Assumption: Common letters are best in the center of keyboard

• Assign score to keyboard positions ( p )

  Score(xp,yp) = abs(N/2 - xp) + abs(M/2 - yp )

• Assign score to common letters

  • ignore pairings
  • sort letters into increasing frequency
  • score( l ) = index of l in sorted letters

• Objective function

  O = sum over all l ( score( l ) * score ( xl, yl )

• Optimize O using linear programming

Assumption: Common letter pairs are best as neighbors

• Order letter pairs into increasing frequency
• score( l1, l2 ) = index of l1,l2 in sorted pairs
• Assign score to neighbor positions

score( p1, p2 ) = Pythagorean distance between p1,p2

• Objective function

O = sum over all pl1,l2 ( score(l1,l2 ) * score ( l1p, l2p ) )

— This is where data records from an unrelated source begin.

Te -6.147 -3.111 -3.221
Sn -10.38 -11.42 -2.781
Sn -10.362 -7.288 -2.717
Sn -10.362 -3.119 -2.735
Te -2.814 -9.433 -2.526
Te -2.774 -5.195 -2.448
Te -2.759 -1.041 -2.413
Sc -0.802 -11.475 -1.787
Sc -0.81 -7.283 -1.809
Sc -0.806 -3.094 -1.771
Sc -5.543 -5.202 -1.265
Sc -5.533 -9.332 -1.206
Sc -5.48 -1.099 -1.222
Te -12.157 -9.371 -1.106
Te -12.157 -5.219 -1.122
Te -12.12 -1.054 -1.085
Te -8.343 -9.37 -0.666
Te -8.305 -1.038 -0.678
Te -8.359 -5.192 -0.646

Sc in place of one Te atom (Sc25Sn12Te47, charge +1, atomic moments summing to 1.2 μB), relaxed in r2SCAN+rVV10:
84
Lattice="0 -12.476 0 -13.3467 0 0 0 0 -15.1911" pbc="T T T"
Te -4.915 -11.399 -14.651
Te -4.963 -7.225 -14.59
Te -4.977 -3.082 -14.583
Te -1.204 -11.398 -14.095
Te -1.195 -7.196 -14.122
Te -1.224 -3.08 -14.102
Sc -7.714 -11.375 -13.985
Sc -7.778 -3.087 -13.969
Sc -7.787 -7.249 -13.892
Sc -12.525 -5.168 -13.482
Sc -12.561 -1.003 -13.525
Sc -12.665 -9.278 -13.324
Te -10.561 -11.369 -13.012
Te -10.558 -3.07 -12.863
Te -10.587 -7.265 -12.832
Sn -2.978 -5.209 -12.41
Sn -2.944 -0.923 -12.419
Sn -3.937 -9.357 -12.326
Te -7.039 -9.36 -11.963
Te -7.185 -5.152 -11.97
Te -7.09 -0.974 -12.018
Sn -9.756 -0.72 -10.986
Te -0.676 -9.315 -10.872
Te -0.422 -0.992 -10.853
Te -0.437 -5.144 -10.849
Sn -9.813 -5.454 -10.555
Te -3.929 -3.117 -10.077
Te -3.97 -11.415 -9.967
Te -3.902 -7.206 -10.014
Sc -5.906 -5.219 -9.358
Sc -5.863 -1.088 -9.366
Sc -5.938 -9.22 -9.331
Sc -1.149 -11.353 -8.957
Sn -7.955 -11.308 -8.892
Sc -1.077 -7.26 -8.908
Sc -1.189 -3.071 -8.941
Te -7.927 -7.23 -8.721
Te -7.889 -3.128 -8.72
Te -11.634 -11.397 -8.189
Te -11.632 -7.247 -8.245
Te -11.712 -3.037 -8.187
Sc -9.686 -1.015 -8.07
Te -1.637 -9.325 -6.979
Te -1.651 -5.141 -7.009
Te -1.766 -0.975 -7.04
Te -5.429 -9.301 -6.495
Te -5.391 -5.149 -6.502
Te -5.484 -0.951 -6.514
Sc -12.192 -9.252 -6.302
Sc -12.206 -5.21 -6.321
Sc -12.442 -0.97 -6.196
Sc -7.431 -7.205 -5.883
Sc -7.405 -11.322 -5.822
Sc -7.38 -3.119 -5.836
Te -9.41 -9.296 -5.178
Te -9.416 -5.143 -5.174
Te -9.401 -0.985 -5.226
Sn -3.612 -11.38 -4.804
Sn -3.586 -7.246 -4.779
Sn -3.576 -3.092 -4.81
Te -12.852 -3.124 -4.359
Te -12.852 -11.314 -4.333
Te -12.823 -7.228 -4.343
Te -6.164 -11.397 -3.251
Te -6.153 -7.219 -3.268
Te -6.149 -3.084 -3.262
Sn -10.231 -7.235 -2.843
Sn -10.357 -11.272 -2.673
Sn -10.318 -3.172 -2.736
Te -2.742 -9.307 -2.454
Te -2.757 -5.151 -2.456
Te -2.739 -0.989 -2.468
Sc -0.778 -7.226 -1.766
Sc -0.8 -3.065 -1.767
Sc -0.783 -11.402 -1.732
Sc -5.514 -9.289 -1.322
Sc -5.531 -5.144 -1.3
Sc -5.514 -1.027 -1.315
Te -12.099 -5.142 -1.158
Te -12.107 -1.019 -1.177
Te -12.12 -9.309 -1.05
Te -8.313 -9.293 -0.664
Te -8.331 -5.174 -0.657
Te -8.309 -0.993 -0.679

Sc in place of one Te atom (Sc25Sn12Te47, charge +3), relaxed in r2SCAN+rVV10:
84
Lattice="0 -12.476 0 -13.3467 0 0 0 0 -15.1911" pbc="T T T"
Te -4.881 -11.442 -14.722
Te -4.916 -7.202 -14.563
Te -4.905 -3.208 -14.558
Te -1.147 -7.278 -14.055
Sc -7.66 -11.438 -13.985
Te -1.16 -11.431 -14.02
Sc -7.743 -7.24 -13.974
Sc -7.733 -3.159 -13.975
Te -1.144 -3.108 -14.05
Sc -12.508 -5.199 -13.383
Sc -12.498 -9.379 -13.333
Sc -12.499 -1.023 -13.331
Te -10.464 -11.438 -12.858
Te -10.5 -7.272 -12.854
Te -10.488 -3.123 -12.857
Sn -2.911 -9.339 -12.335
Sn -2.906 -5.182 -12.308
Sn -2.929 -1.026 -12.329
Te -7.086 -9.314 -12.066
Te -7.066 -1.079 -12.07
Te -7.096 -5.196 -12.009
Te -0.389 -9.363 -10.77
Te -0.366 -5.203 -10.776
Te -0.394 -1.033 -10.771
Sn -9.673 -9.311 -10.534
Sn -9.653 -1.083 -10.54
Sn -9.626 -5.194 -10.431
Te -3.805 -11.436 -10.001
Te -3.83 -7.276 -9.982
Te -3.821 -3.118 -9.988
Sc -5.8 -9.365 -9.449
Sc -5.818 -5.199 -9.357
Sc -5.795 -1.027 -9.439
Te -7.843 -11.429 -9.067
Sc -1.038 -11.439 -8.794
Sc -1.038 -7.284 -8.812
Sc -1.033 -3.121 -8.821
Te -7.818 -7.302 -8.738
Te -7.804 -3.082 -8.738
Te -11.56 -7.287 -8.173
Te -11.552 -3.118 -8.175
Te -11.538 -11.438 -8.127
Te -1.656 -9.362 -6.921
Te -1.639 -5.196 -6.931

Note: This objective function is intractable. If youR input test is of any significant length then the number of letter pairs will approach 26 * 26 ( assuming English and lower case ) - suggest you just count the 10 or so most frequent. Then you will have to use random search or hill climbing to explore the the objective function. It might be a good idea to initialize hill climbing with an arrangement generated by a greedy algorithm, placing the most frequent letter pairs adjacent to each other until there is no more room.

( Perhaps you begin to see why, after all these years, we are still stuck with QWERTYUIOP :-)